W. Chiu: Great. That’s helpful. And then just on the B2 Overdrive announcement — sorry if I missed this, but does the offering involve any kind of material changes to your physical hardware infrastructure? Or is it primarily leveraging software — the software optimizations that you noted earlier?
Gleb Budman: Yes, it’s mostly on the software side, although we’ve done some hardware optimization to support it as well. So we’ve been building performance functionality into the platform for a while. One of the things that we had talked publicly about was Shard Stash, which was both a software and hardware optimization for the platform that enabled us to be up to 30% faster for uploads of small files than the traditional companies. And so we’ve done a lot of work on the software optimization side. There are some hardware changes that we made as well to optimize it as well.
W. Chiu: And kind of what are the kind of use cases that you envision kind of driving this? Are customers building data lakes with this? Or is it kind of supplementing their AI clusters with their existing AI clusters? Kind of just help us understand what are the primary use cases that you envision for this?
Gleb Budman: So AI has been one of the big ones that drove the original interest in this. We’re starting to have companies reach out to us with other use cases as well. So the ones that we’ve talked about are AI being the big one, other high-performance compute being another one where they may want to do, whether it’s weather modeling, drug discovery or other things and analytics where what they need to do is have a lot of data, move it somewhere to do a lot of processing and then bring it back or take the results out of it. Those are the types of things where we see this being a really good offering. And I’ll just say, I mean, I’m really proud of our team, both on the engineering and cloud operations side and everything that have been able to pull this off.
One of the prospects that we spoke to, they said they were basically blown away that had no idea that you could get this kind of performance out of a platform built on spinning drives that normally, this is the kind of thing that requires flash and SSD to be used, which is much more expensive. And we’ve been able to pull that off on spinning drives. So we get the value and the performance out of it. And that’s really a testament to the team that built it.
Operator: And that concludes the question-and-answer session. And I will now turn the conference over to Gleb Budman for closing comments.

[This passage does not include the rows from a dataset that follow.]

Simulation summary

* TiIr (Cmcm, #63): AM05 (remark: doubtful: it includes the strain energy of another functional's geometry) formation energy from the elements -0.84 eV per atom
* La$_{2}$Ru$_{3}$Fe (R-3m, #166): DFT (PBEsol) lowest q = 0 optical phonon frequency ν$_{opt}$ (minus sign if imaginary) 45.93 cm-1
* In$_{2}$ZrF$_{6}$ (P-3m1, #164): DD-RSH-CAM calculated energy band gap 4.81 eV
* Cd$_{2}$ZnSe$_{2}$Te (I-4m2, #119): r²SCAN+SOC electron effective mass m* 0.09 m0
* kesterite Cu$_{2}$ZnGeTe$_{4}$, biaxially strained by +1% in the (110) plane: r2SCAN meta-GGA (remark: without LO-TO splitting) ω$_{max}$(Γ) 211 cm-1
* Ba$_{2}$SrCaS$_{4}$ (Cmmm, #65): DFT (PBEsol) formation energy from the elements -2.12 eV per atom
* Ba$_{2}$CdF$_{6}$ (P-3m1, #164): WC formation energy from the elements -3.24 eV per atom
* MgAu2F8 (C2/m), -1.5% biaxial strain in the (001) plane: rVV10 (remark: without LO-TO splitting) ω$_{max}$(Γ) 589 cm-1
* Au$_{2}$AgZn (C2/m, #12): SevenNet-0 (machine-learned potential) (remark: doubtful: it relaxed to a cell whose proportions differ from the given one's by over 8%) formation energy from the elements -0.14 eV per atom
* Ag$_{3}$In (I4/mmm, #139): r2SCAN meta-GGA formation energy from the elements -0.05 eV per atom
* Ti$_{2}$TaRh$_{3}$ (P4/mmm, #123): vdW-DF3-opt1 volume per atom 14.8 Å³/atom
* SrCa$_{3}$Pb$_{6}$Ga$_{2}$ (R3m, #160), at the lattice parameters of SrCa$_{3}$Mg$_{6}$Ga$_{2}$: DFT (PBEsol) (remark: without LO-TO splitting) ω$_{max}$(Γ) 179 cm-1
* SrGaB2O6 (R-3): TM mean density of states in a window of roughly ±0.4 eV centred on E$_{F}$ 0.558 states/eV per atom
* MgLaCu$_{2}$ (Fm-3m, #225), biaxially strained by +3.6% in the (111) plane: HSE12s calculated energy band gap 0.00 eV
* Ca$_{2}$LaInN (P4/mmm, #123): HSE06 hybrid DFT mean density of states in a window of roughly ±0.2 eV centred on E$_{F}$ 0.574 states/eV per atom, Hill shear modulus 36.51 GPa, Young's modulus (Voigt–Reuss–Hill average) 90.14 GPa, C11 83.93 GPa, C12 24.45 GPa, C13 51.04 GPa
* BaLaSn$_{2}$Ge$_{2}$ (P-3m1, #164): DFT (PBEsol) formation energy from the elements -0.62 eV per atom
* HfTiNi$_{2}$Ge$_{4}$ (P4mm, #99): r2SCAN meta-GGA formation energy from the elements -0.47 eV per atom
* Sr$_{2}$MgCd$_{3}$In$_{2}$Sn$_{2}$ (C2, #5): vdW-DF-cx (remark: doubtful: it includes the strain energy of another functional's geometry) energy relative to the composition-weighted average of SrMg$_{2}$InSn and SrCd$_{2}$InSn in their I4mm forms -5.711 meV/atom
* HfZrSe3Te (P3m1), +2% biaxial strain in the (0001) plane, other dimensions held: r²SCAN+rVV10 (remark: doubtful: the gap is so narrow that the bands may be crossed or inverted) calculated energy band gap 0.07 eV
* NiGe (P213): MS1 volume per atom 12.6 Å³/atom; vs measured: NiGe (Pnma): volume = 13.40 Å³/atom (diffraction)
* Mg$_{2}$Zn$_{3}$S$_{5}$ (R3m, #160): DFT-LDA calculated energy band gap 2.37 eV
* Lu$_{3}$Zr$_{2}$N$_{4}$ (P-3m1, #164), at the lattice parameters of Y$_{3}$Zr$_{2}$N$_{4}$: LDA (VWN)+SOC mean density of states in a window of roughly ±0.2 eV centred on E$_{F}$ 0.412 states/eV per atom
* Ca$_{3}$Zn$_{3}$S$_{4}$Te$_{2}$ (P3m1, #156): HSE06 hybrid DFT electron effective mass m* 0.25 m0
* AlAsSiSe (P3m1): rVV10 volume per atom 24.6 Å³/atom
* LuH2I (R-3m): optPBE-vdW lowest q = 0 optical phonon frequency ν$_{opt}$ (minus sign if imaginary) 35.61 cm-1
* CoRh (Amm2, #38): AM05 net spin moment 1.02 μB per atom
* chalcopyrite ZnSnN$_{2}$: HSE06 hybrid DFT volume per atom 13.5 Å³/atom
* MgSeO$_{4}$ (Pmn2$_{1}$, #31): HSE06 hybrid DFT (remark: doubtful: it includes the strain energy of another functional's geometry) formation energy from the elements -1.45 eV per atom; vs measured: MgSeO4 (phase not stated): formation enthalpy = -971.32 kJ/mol, or -1.6778 eV/atom (powder, 298.15 K, solution calorimetry)
* CaZn (Pm-3m, #221): HSE06 hybrid DFT mean density of states in a window of roughly ±0.2 eV centred on E$_{F}$ 0.611 states/eV per atom, average v$_{F}$ 7.434 10⁵ m/s
* MoPd$_{5}$ (P-62m, #189): PET-OMAD-S (machine-learned potential) C44 56.91 GPa, Poisson's ratio ν$_{H}$ in the Hill approximation 0.354, polycrystalline longitudinal sound velocity 5.166 km/s, aggregate shear-wave velocity V$_{S}$ 2.453 km/s, elastic-constant Debye temperature T$_{D}$ 336.8 K
* Fe$_{4}$AsP (Imma, #74): optB88-vdW (remark: not the ground state; doubtful: it includes the strain energy of another functional's geometry) formation energy from the elements -0.17 eV per atom
* LiTaIrAl (F-43m, #216): r2SCAN meta-GGA cell length a 6.128 Å, volumetric mass density 11.75 g/cm^3, mean nearest-neighbour distance 2.654 Å, minimum first-shell distance around Li 2.654 Å, d$_{max}$ from Li to its first coordination shell 2.654 Å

Gleb Budman: Thank you. So we’ve delivered a strong Q1, beating both top and bottom line guidance. We accelerated B2 organic growth again, and we’re on track for a 30% plus growth in Q4. We’re winning with AI use cases. We’ve launched this high-performance offering with B2 Overdrive. So I’m really excited about where we are, where we’re going, and I want to thank our employees for delivering these results, our customers and partners for working with us, our investors for continuing to support us. And I want to thank all of you for joining us today. We’ll see some of you at the Needham Conference in New York next week. We’ll see some of you at the Craig-Hallum Conference in a couple of weeks, and we look forward to seeing everyone in our next earnings call. Thank you. Operator, close it up.
Operator: Ladies and gentlemen, this does conclude today’s conference call. Thank you for your participation, and you may now disconnect.